According to a report from inequality.org, the billionaire class and billionaire - backed private equity investors have become a driving force in the US housing crisis. The report states that increased corporate control over housing sector- by billionaire investors- are fuelling these trends and place significant hurdles to the preservation and creation of affordable housing.
How billionaire investors are causing chaos in US housing market The report Billionaire Blowback on Housing- coauthored by the Institute for Policy Studies and Popular Democracy- examines the myriad ways that billionaire investors are harming local housing markets and diminishing the supply of affordable housing. According to the report, the United States has roughly 800 billionaires in the US with combined wealth of $6.2 trillion, ultra-wealthy investors tend to diversify their holdings across multiple kinds of assets. The report suggested that billionaire investors have bought up an unprecedented share of single-family homes, apartment buildings, and mobile home parks to extract more rents from already economically squeezed residents.
It cited an example of Blackstone, the largest corporate landlord in the world, with over 300,000 residential units across the United States. Wealthy investors are buying up properties but holding them vacant to profit from real estate appreciation, it said, adding that billionaire investors are entering the short-term rental industry and removing a substantial portion of rental housing from the market.
Global billionaires have purchased billions in US real estate to diversify their asset holdings, it added.

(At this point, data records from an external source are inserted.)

Calculated properties

diamond cubic Si in Fd-3m, scandium interstitial, in its lowest form at each charge / DD-r2SCAN / isotropic principal value of the elastic dipole (positive if it expands the crystal) (charge +3, Fermi level at the valence band top): 11.1 eV
W in Im-3m, vacancy of W, in the lowest form on its migration path / r²SCAN (remark: the same calculation in PBEsol missed its lab check) / isotropic principal value of the elastic dipole (positive if it expands the crystal): -10.9 eV
osbornite (TiN), gallium substitutional on titanium / RPBE (remark: not checked against measurements) / isotropic principal value of the elastic dipole (positive if it expands the crystal): 1.8 eV
zinc-blende GaP in F-43m, titanium substitutional on gallium, in its lowest form at each charge / DD-r2SCAN (remark: not checked against measurements) / isotropic principal value of the elastic dipole (positive if it expands the crystal) (charge +1, Fermi level at the valence band top): 3.3 eV
rock-salt ZrN in Fm-3m, rhenium substitutional on zirconium / RPBE (remark: not checked against measurements) / isotropic principal value of the elastic dipole (positive if it expands the crystal): -6.9 eV
Pt in Fm-3m, fluorine interstitial, in the lowest form on its migration path / GGA-PBEsol (remark: this method missed its lab check) / isotropic principal value of the elastic dipole (positive if it expands the crystal): 28.0 eV
zinc-blende SiGe in F-43m, interstitial Zn, an ordered alloy, in the lowest form on its migration path / GGA-PBEsol (remark: not checked against measurements) / isotropic principal value of the elastic dipole (positive if it expands the crystal) (charge 0): 6.4 eV
fcc Ir, substitutional indium dopant / GGA-PBEsol (remark: this method missed its lab check) / isotropic principal value of the elastic dipole (positive if it expands the crystal): 10.9 eV
Cu in Fm-3m, substitutional cobalt dopant / RPBE (remark: the same calculation in PBEsol missed its lab check) / isotropic principal value of the elastic dipole (positive if it expands the crystal): -0.7 eV
B2 AlRu, gallium substitutional on aluminum / GGA-PBEsol (remark: not checked against measurements) / isotropic principal value of the elastic dipole (positive if it expands the crystal): 0.4 eV
B2 NiAl in Pm-3m, Rh on Ni's site / GGA-PBEsol (remark: not checked against measurements) / isotropic principal value of the elastic dipole (positive if it expands the crystal): 3.8 eV
rock-salt TaC in Fm-3m, F on C's site / r²SCAN (remark: not checked against measurements) / isotropic principal value of the elastic dipole (positive if it expands the crystal): 11.2 eV
zinc-blende GaAs in F-43m, carbon substitutional on arsenic, in its lowest form at each charge / HSE / isotropic principal value of the elastic dipole (positive if it expands the crystal) (charge -1, Fermi level at the valence band top): -12.6 eV
diamond-cubic Ge in Fd-3m, Sn on Ge's site, in its lowest form at each charge / DD-r2SCAN / isotropic principal value of the elastic dipole (positive if it expands the crystal) (charge 0): 5.0 eV
3C-SiC, oxygen substitutional on carbon, in its lowest form at each charge / HSE (remark: not checked against measurements) / isotropic principal value of the elastic dipole (positive if it expands the crystal) (charge +2, Fermi level at the valence band top): -2.3 eV
NiSi2 in Fm-3m, Ge on Si's site / GGA-PBEsol (remark: not checked against measurements) / isotropic principal value of the elastic dipole (positive if it expands the crystal): 3.3 eV
Ni in Fm-3m, Be on Ni's site / GGA-PBEsol (remark: the same calculation in RPBE missed its lab check) / isotropic principal value of the elastic dipole (positive if it expands the crystal): -3.8 eV
Al in Fm-3m, P on Al's site / GGA-PBEsol (remark: this method missed its lab check) / isotropic principal value of the elastic dipole (positive if it expands the crystal): -1.3 eV
3C-Ag, substitutional zirconium dopant / GGA-PBEsol (remark: this method missed its lab check) / isotropic principal value of the elastic dipole (positive if it expands the crystal): 3.7 eV
bcc Ta, substitutional chromium dopant / GGA-PBEsol (remark: this method missed its lab check) / isotropic principal value of the elastic dipole (positive if it expands the crystal): -7.8 eV
fcc Au, substitutional tin dopant / GGA-PBEsol (remark: this method missed its lab check) / isotropic principal value of the elastic dipole (positive if it expands the crystal): 5.7 eV
cubic BAs, fluorine interstitial, in the lowest form on its migration path / GGA-PBEsol (remark: a rival form or path lies close; not checked against measurements) / isotropic principal value of the elastic dipole (positive if it expands the crystal) (charge -1, Fermi level at the valence band top): 9.2 eV
bcc Mo, substitutional antimony dopant / RPBE (remark: the same calculation in PBEsol missed its lab check) / isotropic principal value of the elastic dipole (positive if it expands the crystal): 6.3 eV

Corporate landlords and billionaires are profiting from low-income tenants and mobile home residents by increasing rents while neglecting maintenance and repairs, the report said. It mentioned that wealthy buyers are bidding up land and housing prices, inflaming gentrification and resulting in huge increases in the cost of housing. The current housing crunch in the US is not going anytime soon. While lowering interest rates may help, but that alone won't help much to solve this complex problem.